There is a desire in the arts to put it on the consumer if they don’t ‘get it’.  We as artists say aloof things like they just aren’t ‘hip enough’.  The consumer feels stupid and since nobody wants to feel that way they move over to something they can understand and moves them.  But in the spirit of communication isn’t the idea to make art that people WANT to view or listen to?  I don’t think this means it can’t be challenging.  But art is a community activity.  I think the producer and the consumer have equal parts in the creation of the art.  After all without both it doesn’t exist.

This is where the concept of clarity comes in.  To me clarity is about presenting any idea in a way that everyone involved can understand the idea.  This doesn’t mean compromising your artistic ideal but you wouldn’t walk into a room and start speaking gibberish.  You can however craft those words in a way that moves your audience.  I believe the same to be true in the visual arts and music.

In the subsequent posts I am going to be writing about how I have applied of clarity to different aspects of my playing and writing.

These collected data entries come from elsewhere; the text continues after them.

Relaxed crystal structures

LiFe2F7 (P21/c), relaxed in r2SCAN+U:
{"group": "P2_1/c", "cell": {"a": 12.624, "b": 4.968, "c": 7.299, "beta": 94.85}, "sites": [["Li", "4e", 0.082, 0.2486, 0.3188], ["Fe", "4e", 0.1802, 0.744, 0.6366], ["Fe", "4e", 0.393, 0.2499, 0.2176], ["F", "4e", 0.0525, 0.5771, 0.1835], ["F", "4e", 0.1118, 0.0761, 0.0579], ["F", "4e", 0.178, 0.5954, 0.8924], ["F", "4e", 0.2593, 0.0601, 0.7407], ["F", "4e", 0.3173, 0.5682, 0.6283], ["F", "4e", 0.3919, 0.1242, 0.4675], ["F", "4e", 0.474, 0.5618, 0.303]]}

MgFeF4 (Cmmm), relaxed in r2SCAN+U:
{"group": "Cmmm", "cell": {"a": 6.608, "b": 6.663, "c": 3.155}, "sites": [["Fe", "2a", 0, 0, 0], ["Mg", "2c", 0.5, 0, 0.5], ["F", "4g", 0.3072, 0, 0], ["F", "4j", 0, 0.2065, 0.5]]}

FeAlF5 (C2/m), relaxed in r2SCAN+U:
{"group": "C2/m", "cell": {"a": 9.758, "b": 3.564, "c": 6.2, "beta": 130.08}, "sites": [["Al", "2a", 0, 0, 0], ["Fe", "2d", 0, 0.5, 0.5], ["F", "2b", 0, 0.5, 0], ["F", "4i", 0.0091, 0, 0.7166], ["F", "4i", 0.2396, 0, 0.2541]]}

FeAlF5 (Cmcm), relaxed in r2SCAN+U:
{"group": "Cmcm", "cell": {"a": 3.561, "b": 9.782, "c": 9.418}, "sites": [["Fe", "4a", 0, 0, 0], ["Al", "4c", 0, 0.7065, 0.25], ["F", "4c", 0, 0.1992, 0.25], ["F", "8f", 0, 0.574, 0.1136], ["F", "8f", 0, 0.8343, 0.115]]}

Fe5B2N2F10 (P21), relaxed in r2SCAN+U:
{"group": "P2_1", "cell": {"a": 4.954, "b": 4.38, "c": 20.592, "beta": 92.42}, "sites": [["N", "2a", 0.126, 0, 0.0072], ["N", "2a", 0.6249, -0.0009, -0.0012], ["B", "2a", 0.1256, 0.3324, 0.0002], ["B", "2a", 0.6235, 0.3306, 0.9978], ["Fe", "2a", 0.1875, 0.077, 0.1421], ["F", "2a", 0.4702, 0.7873, 0.1359], ["F", "2a", 0.9055, 0.3703, 0.1347], ["Fe", "2a", 0.6999, 0.5756, 0.2126], ["F", "2a", 0.0058, 0.8678, 0.2185], ["F", "2a", 0.3946, 0.2854, 0.219], ["Fe", "2a", 0.2148, 0.0753, 0.2995], ["F", "2a", 0.5235, 0.7839, 0.2962], ["F", "2a", 0.9054, 0.3676, 0.2961], ["Fe", "2a", 0.7284, 0.5753, 0.3772], ["F", "2a", 0.0383, 0.8654, 0.3792], ["F", "2a", 0.4192, 0.2854, 0.3792], ["Fe", "2a", 0.243, 0.0754, 0.4604], ["F", "2a", 0.553, 0.7851, 0.4589], ["F", "2a", 0.9325, 0.3656, 0.4589]]}

MgFe2F6 (Pnnm), relaxed in r2SCAN+U:
{"group": "Pnnm", "cell": {"a": 4.632, "b": 14.898, "c": 3.224}, "sites": [["Mg", "2a", 0, 0, 0], ["Fe", "4g", 0.2818, 0.6695, 0], ["F", "4g", 0.6129, 0.5772, 0], ["F", "4g", 0.6716, 0.9148, 0], ["F", "4g", -0.0466, 0.7557, 0]]}

NaFe4B2N2F10 (P21), relaxed in r2SCAN+U:
{"group": "P2_1", "cell": {"a": 4.98, "b": 4.41, "c": 20.551, "beta": 91.77}, "sites": [["N", "2a", 0.1256, 0, 0.0038], ["N", "2a", 0.625, -0.0001, -0.001], ["B", "2a", 0.1256, 0.3326, 0.0003], ["B", "2a", 0.624, 0.3314, 0.9995], ["Na", "2a", 0.1772, -0.0027, 0.1398], ["F", "2a", 0.5441, 0.7684, 0.1499], ["F", "2a", 0.8952, 0.3443, 0.1497], ["Fe", "2a", 0.7104, 0.5382, 0.2149], ["F", "2a", 1.0075, 0.8153, 0.2288], ["F", "2a", 0.4122, 0.2676, 0.2236], ["Fe", "2a", 0.2245, 0.0469, 0.2988], ["F", "2a", 0.5416, 0.7532, 0.2959], ["F", "2a", 0.8964, 0.3263, 0.296], ["Fe", "2a", 0.7345, 0.5453, 0.378], ["F", "2a", 0.0465, 0.8307, 0.3793], ["F", "2a", 0.4244, 0.2559, 0.3789], ["Fe", "2a", 0.2448, 0.0442, 0.46], ["F", "2a", 0.5557, 0.7552, 0.4593], ["F", "2a", 0.9337, 0.333, 0.4592]]}

Zn2FeF6 (C2/m), relaxed in r2SCAN+U:
{"group": "C2/m", "cell": {"a": 14.597, "b": 3.178, "c": 4.761, "beta": 95.98}, "sites": [["Fe", "2a", 0, 0, 0], ["Zn", "4i", 0.6612, 0, 0.5528], ["F", "4i", 0.0933, 0, 0.3437], ["F", "4i", 0.5712, 0, 0.8336], ["F", "4i", 0.7626, 0, 0.2844]]}

ZnFeOF3 (P21/m), relaxed in r2SCAN+U:
{"group": "P2_1/m", "cell": {"a": 4.691, "b": 3.111, "c": 9.651, "beta": 89.23}, "sites": [["Fe", "2e", 0.8768, 0.25, 0.8902], ["Zn", "2e", 0.6027, 0.25, 0.3669], ["F", "2e", 0.9342, 0.25, 0.239], ["F", "2e", 0.5827, 0.25, 0.7404], ["O", "2e", 0.226, 0.25, 0.0088], ["F", "2e", 0.2751, 0.25, 0.5138]]}

FeOF (Pnma), relaxed in r2SCAN+U:
{"group": "Pnma", "cell": {"a": 9.61, "b": 3.121, "c": 4.573}, "sites": [["Fe", "4c", 0.1089, 0.25, 0.1379], ["O", "4c", 0.4923, 0.25, 0.7305], ["F", "4c", 0.2604, 0.25, 0.4314]]}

  1. Yes Sir, I like it. This concept you speak of is exactly what has been on my mind for awhile now with regard to my own playing. While I can't just dismiss the earlier version of me, and my bombastic approach to practically everything, the journey to achieve clarity, and even just thinking about it as helped I think. Playing with others whose approach clarity in the same way, or I like to think in terms of strength, a strong player that embodies all the right stuff can sometimes rub off, so to speak on to the other players. I think there have been studies on this. I am striving for clarity is what I say to myself. And then practice the shit out of tie another idea from one of your other blog posts - learn by doing.
    Hey Marc, this is Paul Townsend, been enjoying your posts. I had no idea.